Exercise objective
Do these statements agree with the interview with Pete Malpas below: 1. Malpas is a design engineer by background; 2. Malpas spent more years at Brammer than at Festo; 3. Malpas joined RS Components as managing director in November? Give yes or no for each, numbered the same way, along with the deciding words of the interview in quotation marks.

Text shown
==========

THE INTERVIEW SEPTEMBER 2019
BEYOND
THE BROCHURE
Manufacturing Management sat down with Pete Malpas,
managing director of RS Components Northern Europe, to
discuss outsourced maintenance, region-specific demands
and why the company is now more than just a catalogue
BY CHRIS BECK
When injury curtailed Pete
Malpas’ dream of becoming
a professional sportsman,
he fell back to his first love –
engineering. A design engineer by
background, Malpas has worked
on everything from underwater weapons systems
to packaging machinery. Discovering a passion
for automation led him to 14 years at Festo, seven
years at IMO Precision Controls and eight years
at Brammer, before joining RS Components as
managing director in November last year. Part of
his remit is to reposition the company as a leader
in the MRO distribution market.
Manufacturing Management: How are you
looking to reposition RS Components?

==========

Information shown
above the valence-band top and 1.73 eV below the conduction-band bottom. (+1/0) lies 0.69 eV above the valence-band top and 1.35 eV below the conduction-band bottom. (0/−1) lies 1.03 eV above the valence-band top and 1.01 eV below the conduction-band bottom. (−1/−2) lies 1.93 eV above the valence-band top and 0.11 eV below the conduction-band bottom.", "Counting from the valence-band top, the study from r²SCAN's energies, in HSE06's gap of 1.8 eV, has (+2/+1) at 0.34 eV; (+1/0) at 0.77 eV; (0/−1) at 1.04 eV; (−1/−2) at 1.84 eV. That puts (+2/+1) 1.50 eV, (+1/0) 1.08 eV, (0/−1) 0.81 eV and (−1/−2) 0.00 eV below HSE06's conduction-band bottom.", "At a charge of 0, it has 4 As at 2.37 Å, where Al had 4 As at 2.45 Å. At a charge of +1, with one unpaired electron and 46% of the atoms' spin on one Ir, it has 4 As at 2.37 Å, where Al had 4 As at 2.45 Å. At a charge of −1, with three unpaired electrons and 51% of the atoms' spin on one Ir, it has 4 As at 2.42 Å, where Al had 4 As at 2.45 Å. At a charge of +2, it has 4 As at 2.36 Å, where Al had 4 As at 2.45 Å. At a charge of −2, with two unpaired electrons and 54% of the atoms' spin on one Ir, it has 4 As at 2.40 Å, where Al had 4 As at 2.45 Å.", "The defect's own relaxation in DD-RSH-CAM gained 0.01 eV at +2, 0.01 eV at +1, 0.02 eV at 0, 0.01 eV at −1, 0.01 eV at −2, 0.01 eV at −3 and 0.01 eV at −4.", "At a charge of +1 the defect can capture an electron from the conduction-band bottom, which frees 1.35 eV. The atoms then move, by 4.2 amu^½ Å in mass-weighted distance, and give 0.26 eV to phonons, so the emission peaks at 1.09 eV. Of that relaxation, 0.03 eV is the correction for the cell's size, mostly for the ions' polarisation beyond it. The motion and its forces are only those within the cell. By the forces that set off that motion, the phonons' mean energy is 21 meV, and so the Huang–Rhys factor is 12. That makes the band 0.17 eV wide at half its height in the cold, and 0.28 eV at 300 K. The two states' parabolas cross 1.2 eV up, which is the classical barrier to capture without light. Any error in DD-RSH-CAM's gap passes into these energies. Stiff modes rule the phonons' mean energy, so the Huang–Rhys factor is a lower bound. This isn't the light of a transition within Ir's own d or f shells, which wasn't calculated. This hybrid's light, as it's calculated here, wasn't checked against measurement.", "Where Ir has a partly filled d or f shell, its levels are less sure, since its starting structures and spins come from semilocal functionals, and a hybrid too can misplace such a shell. That near the conduction-band bottom, and at so high a charge, (−1/−2) may not lie in the gap at all, given the error of the correction for the cell's size. Not every starting structure settled in the search for a distortion that traps a hole at a charge of 0, so a lower state at a charge of +1 may have been missed."]}, "run_times": ["HSE06 single point, with a search for lower states, in our DFT code (48 atoms): 12 s on one H200.", "HSE06 relaxation, with a search for lower states, in our DFT code (48 atoms): 17 s on one H200.", "HSE06 band edges of the host in our DFT code (4 atoms): 5 s on 16 vCPUs (AMD EPYC).", "HSE06 relaxation, with a search for lower states, in our DFT code, 9 runs (48 atoms): 224 to 1,339 s each on 8 vCPUs (AMD EPYC, Intel Xeon).", "DD-RSH-CAM single point, with a search for lower states, in our DFT code (48 atoms): 21 s on one H200.", "DD-RSH-CAM relaxation, with a search for lower states, in our DFT code (48 atoms): 13 s on one H100.", "DD-RSH-CAM band edges of the host in our DFT code (4 atoms): 5 s on 16 vCPUs (AMD EPYC).", "DD-RSH-CAM relaxation, with a search for lower states, in our DFT code, 9 runs (48 atoms): 251 to 1,944 s each on 8 vCPUs (AMD EPYC, Intel Xeon).", "HSE06 single point, with a search for lower states, in our DFT code (48 atoms): 172 s on 8 vCPUs (AMD EPYC).", "DD-RSH-CAM single point, with a search for lower states, in our DFT code (48 atoms): 179 s on 8 vCPUs (AMD EPYC).", "HSE06 single point of a reference in our DFT code, 2 runs (1 atoms): 9 to 16 s each on 8 vCPUs (AMD EPYC).", "r²SCAN single point, with a search for lower states, in our DFT code, 6 runs (48 atoms): 45 to 124 s each on 8 vCPUs (AMD EPYC, Intel Xeon).", "r²SCAN single point of a reference in our DFT code, 2 runs (1 atoms): 3 to 5 s each on 8 vCPUs (AMD EPYC).", "G₀W₀ of the host in our DFT code (4 atoms): 10 s on 16 vCPUs (AMD EPYC).", "G₀W₀ of a doped supercell in our DFT code, 2 runs (48 atoms): 88 to 228 s each on 16 vCPUs (AMD EPYC, Intel Xeon)."]}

==========

Worked solution
1. Yes: "A design engineer by background"
2. No: "14 years at Festo" and "eight years at Brammer"
3. Yes: "joining RS Components as managing director in November last year"